Once I heard a father say how dumb his kid was and that he didn’t think his elevator went all the way to the top. How sad is that? To think that a father would say that about his own flesh and blood, astounded me. All I could think was, he’s your own kid! What the eff is the matter with you? Your child will be about as smart and talented and good as you can teach him he can be. You, horrible father, are outrageously defining his limit. Now as bad as I guess that made you feel, how about the things you say to yourself? Would you so easily tell your good friend that he was an idiot? Would you be so quick to focus on and point out his every weakness and fault? Oh sure you would see both, but out of love you wouldn’t bring them up, would you? Do you know anyone on earth that gets better at something after repeatedly being told he sucks at it? Weakness is never overcome by focusing on the weakness. You win at life by focusing on your strengths; what you can do the best! Strength is built from strength! All you accomplish by acquiescing to an endless stream of negative chatter about yourself is to weaken and severely limit your true capabilities. And, the worst part? You are saying those things to yourself! You aren’t just being honest! You are treating yourself like an enemy and not a friend. If you don’t love you, who does? Well, God does and He disagrees with your estimation of yourself. Again, beyond that, it’s all just a bunch of egotism…and your insistence on self harm.

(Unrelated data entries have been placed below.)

Within DFT-r2SCAN, MoMnFeAl [P4mm, no. 99] (+3.6% (100) biaxial strain, out-of-plane dimension fixed) is found to have an average nearest-neighbor distance of 2.558 angstrom, a shortest bond length from Al to its first coordination sphere of 2.599 angstrom and a maximum first-shell Al–neighbour separation r_max of 3.039 angstrom.

Y2Zn6Mg [P-3m1, no. 164] was studied in HISS, where its D(E) averaged from about 0.2 eV below to about 0.2 eV above E_F equals 0.559 states/eV per atom.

{"compound": "CF₃(a) → CF₂(a) + F(a) on the Ir(111) facet", "method": "rev-vdW-DF2", "length of the breaking C-F bond in the transition state [Å]": 1.81, "magnitude of the TS imaginary frequency with the slab atoms held fixed [cm-1]": 268, "q_ads(TS), net Bader charge [e]": -0.46, "ΔZPE‡ (forward) [eV]": -0.04}
{"compound": "the reaction CCCHCCF* → CCCHCC* + F* on Al-terminated θ-CuAl2(001)", "method": "rev-vdW-DF2", "length of the breaking C-F bond in the transition state [Å]": 1.57, "magnitude of the TS imaginary frequency with the slab atoms held fixed [cm-1]": 171, "q_ads(TS), net Bader charge [e]": -3.41, "ΔZPE‡ (forward) [eV]": -0.05}
{"compound": "CF₃(a) → CF₂(a) + F(a) on the Mo(110) facet", "method": "rev-vdW-DF2", "remark": "further bonds break past the saddle", "length of the breaking C-F bond in the transition state [Å]": 1.76, "magnitude of the TS imaginary frequency with the slab atoms held fixed [cm-1]": 302, "q_ads(TS), net Bader charge [e]": -0.78, "ΔZPE‡ (forward) [eV]": -0.03}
First-principles data

Task: estimate the r2SCAN+SOC result for cubic NaBa2NpO6 (Fm-3m).
Answer: energy separation of the spin-split valence bands 0.00 meV, α (VB spin splitting) 0.00 eV Å, spin splitting Δ_CB 0.00 meV and conduction-band spin-splitting coefficient α 0.00 eV Å

Task: estimate the r2SCAN result for tetragonal VCo5Ga2 (I4/mmm).
Answer: plasma energy 3.31 eV, Fermi velocity v_F (rms) 2.81 ×10⁵ m/s, product of resistivity and mean free path 16.2 ×10⁻¹⁶ Ω m², minimum plasma frequency 2.40 eV, largest principal plasma frequency 3.69 eV and ρ_0λ along the best axis 13.1 ×10⁻¹⁶ Ω m²

Q: What does r2SCAN give for hexagonal Ni6CuSn (P-6m2)?
A: The E_f is 0.0 eV per atom.

Task: estimate the HSE06 result for trigonal Cs3TlMn2Cl9 (P-3m1).
Answer: computed band gap 0.2 eV

Task: estimate the r2SCAN result for TiNiAl2 (P4/mmm).
Answer: modulus of rigidity (G) 85.0 GPa, Young's modulus E 213 GPa, transverse contraction ratio 0.25, theoretical density 4.82 g/cm3, B 144 GPa and universal anisotropy factor A_U 1.0

Q: What does r2SCAN give for triclinic Ta2Nb5Pd2 (P-1)?
A: The optical absorption per unit volume of a small spherical particle in water between 400 and 700 nm is 12 μm²/μm³ and the optical absorption per unit volume of a small spherical particle in water between 700 and 1350 nm is 3.1 μm²/μm³.

Q: What does r2SCAN+U give for FeIn2PuO8 (Cmmm)?
A: The nearest-neighbour Fe–O distance is 1.92 Å, the nearest-neighbour Pu–O distance is 2.00 Å and the nearest-neighbour In–O distance is 2.10 Å.

Task: estimate the r2SCAN result for hexagonal Ca4Mg3 (P6/mmm).
Answer: EFG V_zz (Mg) 0.62 ×10²¹ V/m², magnesium electric field gradient (EFG) asymmetry parameter 0.96, magnitude of C_Q(Mg) 2.98 MHz and highest nuclear quadrupole resonance frequency of magnesium 0.793 MHz

Task: estimate the r2SCAN result for hexagonal SrCu3Se3 (P63/m).
Answer: nearest-neighbour Cu–Se distance 2.42 Å and nearest-neighbour Sr–Se distance 3.17 Å

Q: What does r2SCAN give for tetragonal Sc2CoIr (P4/mmm)?
A: The net magnetization is 0.0 μB/atom.

Q: What does r2SCAN+rVV10 give for Sb3AsTe3 (R-3m)?
A: The −ε′/ε″ (633 nm) is 0.07, the solar absorptance of an opaque sample is 32 %, the visible light transmittance of a 10 nm film is 8 %, the hyperbolic window width is 0.00 eV and the mean imaginary part of the interband dielectric function from 800 to 2500 nm is 44.

Task: estimate the r2SCAN result for tetragonal ScNbO4 (I41/a).
Answer: nearest-neighbour Nb–O distance 1.88 Å and nearest-neighbour Sc–O distance 2.16 Å

Q: What does r2SCAN give for trigonal Zr3As2P (P-3m1)?
A: The nearest-neighbour Zr–P distance is 2.62 Å and the nearest-neighbour Zr–As distance is 2.72 Å.

Q: What does r2SCAN give for orthorhombic CsTl2Cu2F7 (Immm)?
A: The E_f is -2.1 eV per atom.

Q: What does r2SCAN give for Ti3AgC (Pm-3m)?
A: The average QTAIM atomic volume of Ti is 10.7 Å³, the average QTAIM atomic volume of Ag is 27.3 Å³ and the average QTAIM atomic volume of C is 13.9 Å³.

In the lab, Na3ZnB5O10 (P21/c) shows a density of 2.668 g/cm³ (calculated from X-ray cell, X-ray diffraction).
Task: estimate the r2SCAN result for monoclinic Na3ZnB5O10 (P21/c).
Answer: theoretical density 2.72 g/cm3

YTiF6 [Fm-3m] was studied in GGA-PBEsol, where its min. optical phonon freq. at Γ (imag. as negative) equals 35.82 cm-1.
Computed values

1. CsYCdSe3 in Cmcm: r²SCAN+rVV10 shear modulus μ 18 GPa, E-modulus 44 GPa
2. (105) tetragonal Ga₂InAg₃Se₆ surface in I4̄, No. 82: r²SCAN+rVV10 γ_surf 0.50 J/m²
3. (110) monoclinic Ca₂Ge₃O₈ surface in C2/m, No. 12: r2SCAN meta-GGA γ_surf 0.98 J/m²
4. Pt2InSb in P-6m2: r²SCAN+rVV10, from the optical spectrum free-carrier plasma energy 6.68 eV
5. Na2MgTl in F-43m: r²SCAN, from the optical spectrum free-carrier plasma energy 4.86 eV
6. triclinic TiCa₄N₄ in P1̄, No. 2: r2SCAN meta-GGA cell volume per atom 15.7 Å^3/atom [measured: volume 15.77 Å³/atom (diffraction)]
7. (001) tetragonal CoCaN surface in P4₂/mmc, No. 131: r2SCAN meta-GGA (remark: may be polar) γ_surf 1.70 J/m²
8. (201) cubic K₃AsSe₃ surface in P2₁3, No. 198: r²SCAN+rVV10 (remark: perhaps lowered by a distortion) γ_surf 0.36 J/m²
9. NaSrZrSbO6 in F-43m, (110) surface: r2SCAN meta-GGA γ_surf 1.44 J/m²
10. tetragonal CuFeSb in P4/nmm, No. 129: r2SCAN meta-GGA net magnetization 0.87 μB per atom [measured: saturation moment per atom 0.5667 μB (polycrystal, 2 K, SQUID magnetometry)]
11. Sr3V3Sb2O14 in P-1: r2SCAN meta-GGA cell volume per atom 14.7 Å^3/atom
12. tetragonal PdIrLaGe₂ in P4/nmm, No. 129: r²SCAN with the coupling to phonons Sommerfeld constant γ from r2SCAN 10.49 mJ/(mol K²)
13. Ho3ScO6 in R-3: HSE06, of the electrons alone, at long wavelengths birefringence 0.020, real part of the refractive index 1.911
14. orthorhombic MoMg₃N₄ in Pmn2₁, No. 31: Boltzmann equation in r²SCAN wave-like tunneling fraction of the lattice thermal conductivity at 300 K from the Boltzmann transport equation with r2SCAN 0.68 %, max/min LTC anisotropy at 300 K (DFT-r2SCAN + BTE) 1.27, minimum over directions of the lattice thermal conductivity κl at 300 K from r2SCAN Boltzmann transport 34.04 W/mK, average frequency-normalised phonon linewidth at 300 K (Boltzmann transport, r2SCAN) 0.65 %, κl,avg at T = 300 K (r²SCAN) 39.5 W/mK
15. R-Nb₂O₅: HSE06 hybrid DFT calculated VBM–CBM gap 3.73 eV [measured: Nb2O5 (phase not stated): band gap 3.4 eV (approximate)]
16. tetragonal SnHgRb₂Te₄ in I4̄2m, No. 121: Boltzmann equation in r²SCAN wave-like tunneling fraction of the lattice thermal conductivity at 300 K from the Boltzmann transport equation with r2SCAN 14.22 %, max/min LTC anisotropy at 300 K (DFT-r2SCAN + BTE) 2.14, minimum over directions of the lattice thermal conductivity κl at 300 K from r2SCAN Boltzmann transport 0.39 W/mK, average frequency-normalised phonon linewidth at 300 K (Boltzmann transport, r2SCAN) 4.68 %, lattice thermal conductivity (κxx + κyy + κzz)/3 at 300 K (r2SCAN, BTE) 0.54 W/mK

Calculated properties

transition-state theory on HSE06-D3(BJ)//r²SCAN+rVV10 gives the reaction [C2H2N3]* + Mo(CO)6 → [C2H2N3]Mo(CO)5* + CO at a full inhibitor layer of 1,2,4-triazole (bound by triazole + OH* → C2H2N3* + H2O; 3.4 per nm²), less one molecule per cell, on amorphous SiO2 with 4.1×10¹⁴ OH/cm² (supercell area 1.45 nm², p_gas = 10 Pa) (remark: not checked against measurements; from a constrained structure, not a true saddle; one patch of a glass that a learned potential made; the slab has a lower form; with estimated vibrations) an Arrhenius activation energy at 250 °C, relative to the adsorbed state of 1.45 eV, a log10 k_fwd (k_fwd in s⁻¹, adsorbed reactant) at 250 °C of -1.9, a log10(k_−1/s⁻¹) for the reverse step at 250 °C of 3.2 and a log10 of the probability of reaction per gas-surface collision at 250 °C of -12.4.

Computed values

Pnma ScAlO3(001) on I-42d CuAlS2(110) was studied in r2SCAN+rVV10, where its W_sep equals 1.66 J/m^2, its minimum interfacial distance equals 1.76 Å and its interface dipole (ID) equals -0.87 eV.

Ra(111)/Bi4Se3(0001) was studied in r2SCAN+rVV10, where its W_sep equals 1.70 J/m^2, its minimum interfacial distance equals 3.06 Å and its contact potential difference Φ(film) − Φ(substrate) equals -2.68 eV.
First-principles data

1. W4Te7S (space group Pm, No. 6): MS-PBEl (remark: doubtful: it includes the strain energy of another functional's geometry) energy of mixing from WTe2 and WS2 in the Pmn21 structure 33.76 meV/atom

transition state in the aqueous oxidation of the Ge-Ge bond of GeH2(GeH3)-GeH3 (a cluster model of germanium) by H2O2 with NH3, 3 further explicit waters, etchant at 1 mol/L, its parts already together, one-step oxidation; at this point: 2 Ge-O bonds form, Ge-Ge breaks and O-O breaks by ωB97M-V/SMD//B3LYP-D4 (remark: probably too high, as this functional overestimates saddles with a long O-O bond) → Ge-Ge Wiberg bond order (bond to the leaving group) 0.70, intrinsic atomic orbital charge on the central Ge 0.20 e, intrinsic atomic orbital charge on the leaving Ge 0.42 e, Ge-O Wiberg bond order (forming bond) 0.26
third transition state in the aqueous cleavage of the Ge-Ge bond of GeHF2-GeH3 (a cluster model of germanium) by HF2⁻, 3 further explicit waters, etchant at 1 mol/L, associative path; at this point: Ge-Ge breaks by ωB97M-V/SMD//B3LYP-D4 → Ge-Ge Wiberg bond order (bond to the leaving group) 0.20, intrinsic atomic orbital charge on the central Ge 1.56 e, intrinsic atomic orbital charge on the leaving Ge -0.32 e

First-principles data

* Mg₆Ir (Cmcm), neutral missing iridium atom (v_Ir), 42 atoms per supercell: r2SCAN average DOS within approximately ±0.4 eV of the Fermi level 0.409 states/eV per atom
* Ca₂Cu₃ZnGa₄ (P-4m2): optB88-vdW average DOS within approximately ±0.4 eV of the Fermi level 0.409 states/eV per atom
* Ca₅LaAg₄Ga₂ (I4mm), dopants far apart: PBEsol average DOS within approximately ±0.4 eV of the Fermi level 0.661 states/eV per atom
* Ag7In2Ga2Sn (Cmmm), Pt substituting for Ag (next to 8 Ag and 4 Sn), 1 in 14: PBEsol average DOS within approximately ±0.4 eV of the Fermi level 0.311 states/eV per atom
Computed values

| Crystal | Space group | Case | Functional | Substitution energy [eV] |
|---|---|---|---|---|
| half-Heusler MgNiSb | F-43m | Cd substituting for Mg, 1 in 8 | optPBE-vdW | 0.96 |
| ordered Na$_{0.5}$Li$_{0.5}$BaH$_3$ | No. 123 | cadmium-on-sodium substitution, 1 in 4 | r²SCAN | 1.67 |
| Y5Ge3 | P63/mcm | Au substituting for Ge, 1 in 12 | GGA-PBEsol | 0.97 |
| CuAu$_3$ | No. 12 | mercury-on-gold substitution (site 2 of 3), 1 in 24 | PET-OMAD-S (machine-learned potential) | 0.17 |
| SnZr$_2$HfSe$_8$ | No. 164 | vanadium-on-tin substitution, 1 in 4 | rVV10 | -0.47 |
| hcp ruthenium | No. 194 | substitutional gold, 1 in 36 | HSE06 | 1.43 |
| L12 Ni$_3$Pt | No. 221 | niobium-on-platinum substitution, 1 in 8 | r2SCAN+rVV10 | 0.09 |
| TaTi$_2$ZrN$_4$ | No. 10 | antimony-on-tantalum substitution, 1 in 4 | HSE06 | 6.22 |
DFT results

CoPtSi4 [P4/mmm], at 3 GPa by HISS+SOC => density of states within about 0.2 eV of the Fermi level 0.195 states/eV per atom
NiCuGa [Amm2] by r²SCAN (remark: without LO-TO splitting) => highest zone-center phonon 323 cm-1
Nb₅Zn [P6̄2m] by HSE06 => formation energy 0.23 eV/atom
Ba4GeP [P4/mmm], +1.8% shear strain between [110] and [001] by r2SCAN+SOC => calculated band gap 0.00 eV
HgBeZn₂S₄ [R3m] by r²SCAN => lowest optical phonon at the zone centre (negative if imaginary) 28.27 cm⁻¹
LaAl3 [R-3m] by r²SCAN => calculated band gap 0.00 eV
Si₅C₃ [R3m], -2% uniaxial strain along [0001] by Tersoff (force field) => energy relative to the unstrained cell 6.041 meV/atom, uniaxial stress, positive in tension -8.266 GPa
SrZn₂O₃ [Immm] by DD-RSH-CAM => calculated band gap 4.51 eV
ordered GaP₀.₆Sb₀.₄ [R3m], +1.6% uniaxial strain along [11-20], other dimensions held by SevenNet-0 (machine-learned potential) => energy relative to the unstrained cell 1.527 meV/atom, uniaxial stress, positive in tension 1.259 GPa
hexagonal perovskite CsMgCl₃ by HSE06 => volume 29.3 Å³/atom
ZrRh₂Li [P4/mmm], +2.4% shear strain between [110] and [001] by HSE06 => calculated band gap 0.00 eV
ordered Hg₀.₆Zn₀.₄Te [I4̄m2], +2.4% uniaxial strain along [001] by PBEsol => volume 31.9 Å³/atom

| Formula | Space group | System | Method | Remark | Result | lab value |
|---|---|---|---|---|---|---|
| GaAl2B2P5 | R3m | - | hybrid DFT (HSE06) | - | calculated band gap Eg 1.48 eV | - |
| FeCo2Ga | P4/mmm | - | DFT-PBEsol | without LO-TO splitting | highest-frequency Γ mode without LO–TO splitting 298 1/cm | - |
| wurtzite CdO | P63mc | started as wurtzite | DFT-PBEsol | - | mean atomic volume 16.3 Å³/atom | CdO (Fm-3m): volume = 12.94 Å³/atom (diffraction) |
| TaNbW2Co8 | P3m1 | -4.5% [1-100] uniaxial strain | WC | - | DOS near EF (about ±0.4 eV) 1.436 states/eV per atom | - |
{"formula": "Co2Ag3Cu2", "sg": "Cm", "xc": "r2SCAN meta-GGA", "density of states within about 0.4 eV of the Fermi energy [states/eV per atom]": 0.532, "spin polarization ratio near the Fermi energy [%]": -50.84, "maximum local spin moment [Bohr magnetons]": 2.004}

Making your mind a friend is about choosing what you will and will not think about and choosing what you will and will not say to yourself. Your mind is your mind and you may use it in whatever fashion you see fit. You may say, “I can’t stop thinking about it!” But, oh yes you can! Like a lifelong smoker, the longer you’ve been engaged in the habit, the harder it is going to be to stop. The new non-smoker has to say ‘no’ to himself one hundred times a day at first, but the next day may only require seventy-five. Eventually the thought comes up ever so rarely. The same with negative talk and condemnation, once you break the habit, it happens less and less. And like the smoker that quit, you brighten your prospects for a long, happy, successful life.

At the end of the day, you my dear friend, are the only you, you’ve got! And, like your heart would seek in earnest to console your sad, defeated child, you must learn to be good to yourself. You aren’t serving God by behaving that way, no matter what some preacher may have told you, you are serving your enemy by your refusal to believe what God has already said. You aren’t the evil one, but you just may have been listening to him. Be kind with yourself. Be forgiving with yourself. Learn to accept your imperfections and just be. It’s okay. God knows all about you and loves you anyway!